Tuesday, January 11, 2011

5 Convoluted reasons why the Sensex is falling

The Sensex is falling! The Sensex is falling! Six days in a row – no less! Already the pink papers are writing about how many lakh crores of investor money has disappeared into thin air. At the beginning of 2011, every one was talking about new highs. 11 days into 2011, and now the focus is on down side targets.

Why has the Sensex suddenly started falling? Here are 5 convoluted reasons:

1. Food inflation is going up. Look at the prices of vegetables! They are supposed to go down in winter, when supply is plentiful and wastage is less. ‘Base effect’ was supposed to kick in. The late rains caused havoc. Some jiggery-pokery is going on with onion distribution. But food inflation remained high throughout 2010, and the Sensex went up.

2. It is not food inflation then. So it must be the interest rates. To tackle inflation, the RBI has been increasing interest rates. Now the banks have started offering higher rates on fixed deposits. That means borrowing costs are also increasing. So people who borrow money to invest in the market have to pay more. They must have scaled down their borrowing. But RBI raised rates in 2010. Why is the Sensex falling now? Is it in anticipation of another interest rate hike?

3. It must have been the FPOs and IPOs, which sucked out large amounts of cash that would have otherwise been invested in the secondary market. See the massive amount that the Coal India IPO garnered. A totally corrupt and inept management, digging out poor quality coal that burns holes in boiler tubes, managed to sell a dream of great future growth and sold a lemon to the public. The newspapers made a big song and dance about employees not touching their allotted quota because of ‘foolish’ advice from their unions. Looks like they were the smart ones.

4. Could be the series of scams that came out of the woodwork? The Commonwealth Games scam, the Adarsh Housing scam, the telecom 2G scam, the realty finance scam, the mining scam, and god-knows-what-other scams. But all those scams were unearthed last year. The FIIs know about such risks in emerging markets. Otherwise, why would they invest in Indonesia – which is far more corrupt than India?

5. A-ha! So it is the FII selling that has triggered the sudden fall. But the FII selling has been matched by DII buying. The Sensex should have moved sideways instead of dropping like a stone. May be the FIIs are selling the Sensex 30 stocks and the DIIs are buying stocks other than the Sensex constituents. Then why are small and mid-caps also falling?

If small investors are feeling even more confused after reading those reasons, then don’t blame me. I did mention that the reasons are convoluted!

Forget about the reasons. Look at this correction as an opportunity to invest in some fundamentally strong stocks that have been beaten down.

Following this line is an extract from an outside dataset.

rhombohedral ZnRh3La2(10-14) slab (#166) | ML-r2SCAN | adsorption energy of CO by r2SCAN: -2.66 eV
orthorhombic Ca4CoSi3Pt2Au8(001) slab (#38) | ML-RPBE | adsorption energy of O by RPBE: -0.03 eV
monoclinic Mo2Mn2CrLaSr2O12(001) slab (#4) | ML-r2SCAN | adsorption energy of H by r2SCAN: -0.45 eV
tetragonal SnZnBa(111) slab (#129) | ML-BEEF-vdW, on RPBE's structures | adsorption energy of H by BEEF-vdW: -0.17 eV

Remember Warren Buffett’s well-known secret about stock market success: Be greedy when others are fearful, and be fearful when others are greedy.

Related Post

The Sensex and Nifty are correcting: is it a buying opportunity?

5 comments:

jawaharlal bansal said...

In my view,it is flight of smartmoney.Smart money is more smart than any one else.

Nasir Khambatta said...

Another original piece, Subhankar. Well-thought.

Unknown said...

I seem to be missing a lot of fun these days - postmortem analysis of daily index movements, heated arguments over where Index is headed next etc., For an 'outsider' like me, this fall was due. And like every correction, it never came when everybody said it would, but when people least expected it.

Anonymous said...

Hello Sir,

This is why, I LOVE this blog...


-titu

Subhankar said...

@jb: Not a sign of 'flight' yet, Dr B. Just routine profit booking and re-deployment. When the Sensex touches 25000 (which it is quite likely to do over the next 2 years), the DIIs will seem smart for buying at 19000 when the FIIs were selling!

@Nasir: Thanks. Just an effort to inject a bit of levity after 6 days of correction.

@Eswar: The index has been correcting for more than 2 months now (since the top of Nov 5 '10). An impending test of the 200 day EMA should determine if we are going to face a deeper correction.

The Aug '10 top of 18500 and the 200 day EMA level of 18800 are support levels. The next support is at the Apr '10 top 0f 18000. We'll watch those levels closely.

@Titu: Appreciate the feedback. Didn't feel like doing a 'serious' analysis last evening.